The Cipollinis' satisfaction over Charles' victory seems not be shared by the local media. The day after the election, the
Fall River Herald-News expressed some consternation over the fact that "Charles, the Republican in the big blue state, the admittedly less-qualified candidate, the candidate who asked not a single voter to vote for him, the good brother who spent countless hours stumping for his sibling, won." More recently,
New Bedford Standard-Times columnist Jack Spillane speculated that
some Democrats may have voted for Republican Charles Cipollini as "payback" for a brotherly scheme that was intended to put Oliver Cipollini into office. Spillane gets things wrong when he describes the district as "overwhelmingly Democratic" - it also includes a lot of Republican-friendly territory in Plymouth County and on Cape Cod - but I wouldn't be surprised if supporters of some of the Democratic candidates who lost to Oliver in the primary voted for Charles in the general election.

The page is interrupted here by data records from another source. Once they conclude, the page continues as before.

First-principles data

With r²SCAN, we obtain for La2CoAuC (P4/mmm, no. 123) a magnitude of m_s(Co) with SOC of 1.15 Bohr magnetons.
With r²SCAN, we obtain for VFePt3 (C2/c, no. 15) a magnitude of m_s(V) with SOC of 1.33 Bohr magnetons, a magnitude of m_s(Fe) with SOC of 3.28 Bohr magnetons, a magnitude of m_s(Pt) with SOC of 0.20 Bohr magnetons and a total spin magnetic moment with spin-orbit coupling of 2.28 μB per formula unit.
Calculations on MnRhSnO6 (P42nm, no. 102) with r2SCAN+U yield a magnitude of m_s(Mn) with SOC of 2.65 Bohr magnetons, a magnitude of m_s(Rh) with SOC of 0.50 Bohr magnetons and a total spin magnetic moment with spin-orbit coupling of 2.01 μB per formula unit.
Calculations on FeNiIr4Ga2 (P4/mmm, no. 123) with r²SCAN yield a magnitude of m_s(Fe) with SOC of 3.41 Bohr magnetons, a magnitude of m_s(Ni) with SOC of 1.08 Bohr magnetons, a magnitude of m_s(Ir) with SOC of 0.50 Bohr magnetons and a total spin magnetic moment with spin-orbit coupling of 6.46 μB per formula unit.
Calculations on Cs3Y2NpTe6 (C2/m, no. 12) with r2SCAN+rVV10 yield a magnitude of m_s(Np) with SOC of 3.71 Bohr magnetons.
With r²SCAN, we obtain for Na3Mg2OsO6 (C2/m, no. 12) a magnitude of m_s(Os) with SOC of 1.39 Bohr magnetons.
With r²SCAN, we obtain for Ac2TcO6 (P21/c) a magnitude of m_s(Tc) with SOC of 0.51 Bohr magnetons and a total spin magnetic moment with spin-orbit coupling of 1.00 μB per formula unit.
Calculations on CrNiIr2 (Pmmm, no. 47) with r²SCAN yield a magnitude of m_s(Cr) with SOC of 2.13 Bohr magnetons, a magnitude of m_s(Ir) with SOC of 0.16 Bohr magnetons and a total spin magnetic moment with spin-orbit coupling of 0.80 μB per formula unit.
Calculations on FrRb2HgF6 (P21/c, no. 14) with r²SCAN yield a magnitude of m_s(Hg) with SOC of 0.33 Bohr magnetons.
Calculations on RaGdCl5 (C2/c) with r2SCAN+rVV10 yield a magnitude of m_s(Gd) with SOC of 6.93 Bohr magnetons and a total spin magnetic moment with spin-orbit coupling of 6.97 μB per formula unit.
With r²SCAN, we obtain for ZrMnSb2 (C2/m) a magnitude of m_s(Zr) with SOC of 0.19 Bohr magnetons and a magnitude of m_s(Mn) with SOC of 3.84 Bohr magnetons.
With r2SCAN+rVV10, we obtain for Rb3La3PuS8 (R-3m, no. 166) a magnitude of m_s(Pu) with SOC of 3.80 Bohr magnetons and a total spin magnetic moment with spin-orbit coupling of 3.85 μB per formula unit.
With r²SCAN, we obtain for Cs3SrNp2O9 (P-3m1, no. 164) a magnitude of m_s(Np) with SOC of 0.47 Bohr magnetons.
Calculations on LiMn2I6 (P-31m, no. 162) with r2SCAN+U+rVV10 yield a magnitude of m_s(Mn) with SOC of 4.52 Bohr magnetons and a total spin magnetic moment with spin-orbit coupling of 9.16 μB per formula unit.
With r²SCAN, we obtain for Y6MnSn2 (P-62m, no. 189) a magnitude of m_s(Y) with SOC of 0.29 Bohr magnetons, a magnitude of m_s(Mn) with SOC of 4.01 Bohr magnetons and a total spin magnetic moment with spin-orbit coupling of 0.08 μB per formula unit.
Calculations on Hf3TaMn8 (P1) with r²SCAN yield a magnitude of m_s(Ta) with SOC of 0.17 Bohr magnetons and a magnitude of m_s(Mn) with SOC of 3.02 Bohr magnetons.
Calculations on LiUI4 (C2/m) with r2SCAN+rVV10 yield a magnitude of m_s(U) with SOC of 2.70 Bohr magnetons.
Calculations on K2NaPuO5 (Immm, no. 71) with r2SCAN+U yield a magnitude of m_s(Pu) with SOC of 1.06 Bohr magnetons.
Calculations on YCoOs (Imma, no. 74) with r²SCAN yield a magnitude of m_s(Co) with SOC of 1.64 Bohr magnetons.
With r2SCAN+U, we obtain for LiMoSb2O8 (Cmmm, no. 65) a magnitude of m_s(Mo) with SOC of 0.52 Bohr magnetons.
With r2SCAN+U, we obtain for TaV(PO4)3 (R3c, no. 161) a magnitude of m_s(V) with SOC of 0.82 Bohr magnetons and a total spin magnetic moment with spin-orbit coupling of 1.00 μB per formula unit.
With r²SCAN, we obtain for MnGaPa2O8 (C2/m) a magnitude of m_s(Mn) with SOC of 3.22 Bohr magnetons.
Calculations on LiAg2IrF8 (P2/m, no. 10) with r2SCAN+rVV10 yield a magnitude of m_s(Ag) with SOC of 0.27 Bohr magnetons.
With r²SCAN, we obtain for K2PaF6 (P42/mnm) a magnitude of m_s(Pa) with SOC of 0.74 Bohr magnetons and a total spin magnetic moment with spin-orbit coupling of 0.95 μB per formula unit.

On the other hand, the presence on the ballot of higher-profile contests involving competitive GOP candidates (the Frank-Bielat race, for example, as well as the open-seat congressional race between Bill Keating and Jeff Perry) likely boosted turnout among Republicans and more conservative independents and could have given a low-visibility Republican nominee like Charles Cipollini an edge he otherwise would not have had in the Governor's Council race. In other words, people who went to the polls specifically to support candidates like Sean Bielat and Jeff Perry may also have voted for the unknown Charles Cipollini simply because he had an 'R' after his name, giving Charles the extra few votes he needed to win even as Bielat and Perry went down to defeat.
That being said, I imagine that the similarity of the two candidates' names - the Republican was listed on the ballot as Charles
Oliver Cipollini - may have left some voters confused about whom they were voting for, though it's impossible to tell whether this alone could have made a difference. As one who enjoys the drama and spectacle of campaign season and appreciates the presence of colorful characters like the Cipollinis, I must confess that I'm amused by the outcome of this race even if I can't offer a satisfying explanation for it. As I prepare to return to my usual fare of cultural and religious blogging, I thank my regular readers for their indulgence of this rare foray into political commentary. AMDG.